UNTIL A year ago, Farmers would take their sacks and crates of peas, tomatoes, capsicum, beans, cauliflower and ginger to the Agriculture Produce Market Committee (APMC) in Solan Mandi, 46 km south of Shimla, and watch as commission agents, or arthiyas, called for bids and sealed them.

farmers are not happy with the prices they got and they knew the agents made underhand deals with buyers but could do little about it. That’s how these mandis have always operated. The agents charge a commission of 4 per cent from us and another 7 per cent from buyers.

That changed, however, when the markets of Solan and Shimla became part of the National Agriculture Market (e-NAM) project, a flagship pan-India electronic trading portal for agricultural produce launched by the central government in April 2016.

Today, Farmers can log in to the e-NAM website, access real-time wholesale rates across the country and choose their buyer, completely bypassing the agents.

Within a year of the e-NAM launch, APMC Solan has transacted business worth Rs 4.09 crore, of which Rs 3.12 crore were from apples. APMC Solan has already enrolled 4,267 farmers, 92 commission agents and 423 traders under the e-trading project.
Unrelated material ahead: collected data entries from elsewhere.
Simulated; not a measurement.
{"formula": "Sr3La2Pt4Zn2", "space_group": "P-3m1", "property": "plasma frequency and Fermi velocity", "method": {"name": "r²SCAN+rVV10", "program": "The DFT code and BoltzTraP2 26.3.1", "known_error": "In our tests on 28 metals, its plasma frequencies missed the measured ones by 13% in the median and were mostly too high, most of all in the magnets Fe and FeSn, at 1.7 and 2.6 times the measured."}, "notes": ["BoltzTraP2 interpolated the bands from 1542 irreducible k-points. The sums over the Fermi surface are at 300 K, without spin–orbit coupling. The plasma frequency is Drude's, unscreened. All electrons are taken to have one mean free path λ, which isn't calculated. Correlations that make electrons heavier are left out."], "structure": {"cell": {"a": 4.335, "c": 18.219}, "sites": [["Sr", "1a", 0, 0, 0], ["Sr", "2c", 0, 0, 0.2318], ["La", "2d", "1/3", "2/3", 0.413], ["Pt", "2d", "1/3", "2/3", 0.1157], ["Pt", "2d", "1/3", "2/3", 0.662], ["Zn", "2d", "1/3", "2/3", 0.8831]], "relaxed_in": "r²SCAN+rVV10", "starting_structure": "a calculated one from the Alexandria database"}, "values": {"plasma_frequency_eV": 2.79, "rms_fermi_velocity_1e5_m_per_s": 4.38, "resistivity_times_mean_free_path_1e-16_ohm_m2": 31.4, "lowest_plasma_frequency_eV": 2.13, "highest_plasma_frequency_eV": 3.07, "resistivity_times_mean_free_path_along_best_axis_1e-16_ohm_m2": 27.2, "resistivity_times_mean_free_path_along_worst_axis_1e-16_ohm_m2": 45.1}, "ground_state": {"method": "r²SCAN+rVV10", "program": "dft", "energy_above_hull_meV_per_atom": 103, "magnetic_order": "none"}, "notes_on_the_results": {"notes": ["The plasma frequency is 3.07 eV in the ab plane and 2.13 along c, with a root mean square of 2.79. On their own k-mesh, these sums have 0.42 states per eV and atom at the Fermi level.", "The resistivity times λ is 27.2 × 10⁻¹⁶ Ω m² in the ab plane and 45.1 along c, with a harmonic mean of 31.4."]}, "run_times": {"this_property": ["r²SCAN+rVV10 single point with band energies, 10 runs (11 atoms, 225 k-points): from 5 s (bands at 38 k-points) to 65 s (bands at 320 k-points) on 16 vCPUs, summing to 4.2 min.", "BoltzTraP2, band interpolation and Boltzmann transport, 5 runs (11 atoms, 6 bands): from 3 s (38 irreducible k-points) to 17 s (1,542 irreducible k-points) on 4 vCPUs (AMD EPYC), summing to 32 s.", "Together these used 69 vCPU-minutes."]}}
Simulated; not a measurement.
{"formula": "InO", "space_group": "I4/mmm", "property": "infrared spectrum", "method": {"name": "r²SCAN, from the harmonic vibrations at Γ and the Born charges", "program": "dft", "known_error": "In our tests of r²SCAN on 200 measured infrared and Raman lines of 41 crystals, half of the frequencies were within 1.6% and nine in ten within 7%, soft ones worst, but no intensity was compared with a measurement."}, "notes": ["The lines are at their harmonic, transverse frequencies. Stability away from Γ wasn't calculated. Intensities are areas, averaged over directions and for a mole of the formula as it's written. A relative one has the largest as 100, and is null where symmetry forbids the line. Brackets give the direction of the field that is absorbed. Only the main shares of the kinetic energy are given. A line with no motion named may still stretch bonds.", "The remaining notes are on the crystal's structure and ground state.", "The gap of an oxide of Zn, Cd, In or tetravalent Sn in r²SCAN is often half the real one."], "values": {"infrared_active_lines": 2, "strongest_line_cm-1": 362, "its_intensity_km_per_mol": 923, "total_intensity_km_per_mol": 1384, "highest_polar_longitudinal_frequency_cm-1": 523, "lines": [{"frequency_cm-1": 136, "symmetry": "Eg", "relative_intensity": null, "raman_active": true, "kinetic_energy": "In 99%"}, {"frequency_cm-1": 241, "symmetry": "A1g", "relative_intensity": null, "raman_active": true, "kinetic_energy": "In 100%"}, {"frequency_cm-1": 299, "symmetry": "B1g", "relative_intensity": null, "raman_active": true, "kinetic_energy": "O 100%"}, {"frequency_cm-1": 355, "symmetry": "A2u (∥ c)", "relative_intensity": 50, "raman_active": false, "kinetic_energy": "O 88%"}, {"frequency_cm-1": 362, "symmetry": "Eu (⊥ c)", "relative_intensity": 100, "raman_active": false, "kinetic_energy": "O 88%", "motion": "stretches In–O"}, {"frequency_cm-1": 529, "symmetry": "Eg", "relative_intensity": null, "raman_active": true, "kinetic_energy": "O 99%", "motion": "stretches In–O"}]}, "structure": {"cell": {"a": 3.914, "c": 9.507}, "sites": [["In", "4e", 0, 0, 0.1458], ["O", "4d", 0, 0.5, 0.25]], "relaxed_in": "r²SCAN", "starting_structure": "a calculated one from the Alexandria database"}, "ground_state": {"method": "r²SCAN", "program": "dft", "energy_above_hull_meV_per_atom": 0, "magnetic_order": "none"}, "notes_on_the_results": {"notes": ["By symmetry, the optical modes are A1g + B1g + 2Eg, seen in Raman spectra alone; and A2u + Eu, seen in infrared spectra alone.", "The Born charges, as means over directions and each element's atoms, are 2.58 for In and −2.58 for O."]}, "run_times": {"this_property": ["r²SCAN DFPT Γ-point phonons, permittivity and Born charges with their ground state (4 atoms, 288 k-points, 3,240-point k-mesh for the field's response in a reduced basis): 73 s on 16 vCPUs (AMD EPYC)."]}}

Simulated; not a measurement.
{"formula": "C3H8MnN2O6", "space_group": "Pna2_1", "property": "magnetic ground state among collinear orders", "method": {"name": "r²SCAN+U+rVV10 (U = 1.7 eV on Mn)", "program": "dft", "known_error": "On oxides and halides with a U in our tests, it told rightly whether a magnet has a net moment or is an antiferromagnet in 158 of 184, missed measured ordered moments by 0.3 μB on average, and gave an order to 10 of 11 that really have none. Its competing phases and elements may have used any of our builds. Put on one zero, their energies agreed within 0.13 meV per atom in nine of ten, but about one magnetic run in fifty ended in another state."}, "notes": ["The moments are spins alone, and a site's is that within a sphere whose radius is about 0.4 of its atom's shortest bond.", "In our tests on oxides of divalent Mn or Ni, the gap in r²SCAN with a U was mostly too narrow, by up to 1.8 eV."], "caution": "Some of these results are doubtful; see the notes after them.", "values": {"magnetic_order": "antiferromagnetic", "kind_of_order_is_decided_in_this_method": true, "net_moment_μB_per_formula_unit": 0.0, "site_moments_μB": {"Mn": [4.28, -4.28]}, "list_of_orders": [{"order": "the ground state's order (spins opposed in all of the Mn–Mn pairs at 5.83 Å, all at 5.87 Å and all at 5.89 Å)", "energy_meV_per_magnetic_atom": -3.2}, {"order": "spins opposed in half of the Mn–Mn pairs at 5.83 Å, all at 5.87 Å and all at 5.89 Å", "energy_meV_per_magnetic_atom": -2.6}, {"order": "spins opposed in all of the Mn–Mn pairs at 5.83 Å, half at 5.87 Å and half at 5.89 Å", "energy_meV_per_magnetic_atom": -2.1}, {"order": "spins opposed in none of the Mn–Mn pairs at 5.83 Å, all at 5.87 Å and all at 5.89 Å", "energy_meV_per_magnetic_atom": -2.1}, {"order": "parallel spins", "energy_meV_per_magnetic_atom": 0}]}, "structure": {"cell": {"a": 8.764, "b": 7.828, "c": 11.585}, "sites": [["N", "4a", 0.0589, 0.0053, 0], ["N", "4a", 0.0917, 0.0023, 0.449], ["H", "4a", 0.0471, 0.5663, 0.9823], ["H", "4a", 0.0707, 0.1254, 0.0377], ["H", "4a", 0.0846, 0.1002, 0.3911], ["H", "4a", 0.0698, 0.9114, 0.0625], ["H", "4a", 0.099, 0.8919, 0.4023], ["H", "4a", 0.144, 0.9872, 0.9386], ["H", "4a", 0.1606, 0.1868, 0.7207], ["H", "4a", 0.226, 0.7376, 0.685], ["Mn", "4a", 0.0354, 0.5009, 0.2307], ["C", "4a", 0.0418, 0.4259, 0.9802], ["C", "4a", 0.1778, 0.796, 0.7634], ["C", "4a", 0.2362, 0.2811, 0.6794], ["O", "4a", 0.0158, 0.3537, 0.8855], ["O", "4a", 0.0623, 0.3469, 0.074], ["O", "4a", 0.0595, 0.7313, 0.806], ["O", "4a", 0.1282, 0.7357, 0.1579], ["O", "4a", 0.1842, 0.4265, 0.6571], ["O", "4a", 0.2544, 0.4244, 0.305]], "relaxed_in": "r²SCAN+U+rVV10 (U = 1.7 eV on Mn)", "starting_structure": "a measured one from the Crystallography Open Database"}, "ground_state": {"method": "r²SCAN+U+rVV10", "program": "dft", "energy_above_hull_meV_per_atom": 177}, "notes_on_the_results": {"notes": ["By their coarse meshes of k-points, the list's energies can be several meV off.", "Spins are opposed in all of the Mn–Mn pairs at 5.83 Å and in all at 5.87 Å. The spins form alternating (101) layers, 3.5 Å apart.", "This is the lowest state found from 11 collinear starts. The list's distances and energies, per Mn, are from rougher runs with fewer k-points, on the structure relaxed from parallel spins. With the full k-points, and relaxed only where that promised a gain, this state lies 3.2 meV per Mn below parallel spins. Relaxing this order promised next to no gain, so its structure is the one to which the parallel start relaxed. In rougher runs, whose k-points may differ, another magnetic order lies only 2.1 meV per Mn above the one that is given, and has a gap in r²SCAN+U+rVV10 that is about 0.4 eV narrower. The list leaves out further states, from −1.7 up."]}}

Every morning, farmers or their representatives turn up at the entry point of the mandi with their produce, after which APMC officials examine samples for quality and grade, and weigh them in the presence of farmers. The farmers, who are registered on the e-NAM portal, then log into the website using their unique ID numbers and list the items they want to sell, with descriptions about quality and quantity.

The action moves to the “bidding hall”, on the first floor of the market yard, where APMC officials sit with their laptops around a table, facing farmers and commission agents, who now act on behalf of buyers. With a supervisor overseeing the bidding, farmers watch the giant screen on the wall, which displays the item being bid by local traders and those from other states.

After the process is done, the farmer picks a suitable bid, the transaction is frozen and the grower issued a printed e-sale agreement. It’s up to the agents to ensure that the produce reaches buyers — the APMC charges a transaction fee of one per cent from buyers.

The earnings of farmers have gone up by 60 to 70 per cent since the new system came in.

Thakur one of the farmer in solan says, "It’s easy. This way, we get to sell our produce at the click of a button, From the Rs 3.5-4 lakh that I used to earn earlier, I now make around Rs 7 lakh. This system is absolutely transparent and free from hera-pheri (manipulation). Receipts of the produce sold are credited to our bank accounts by the end of the day."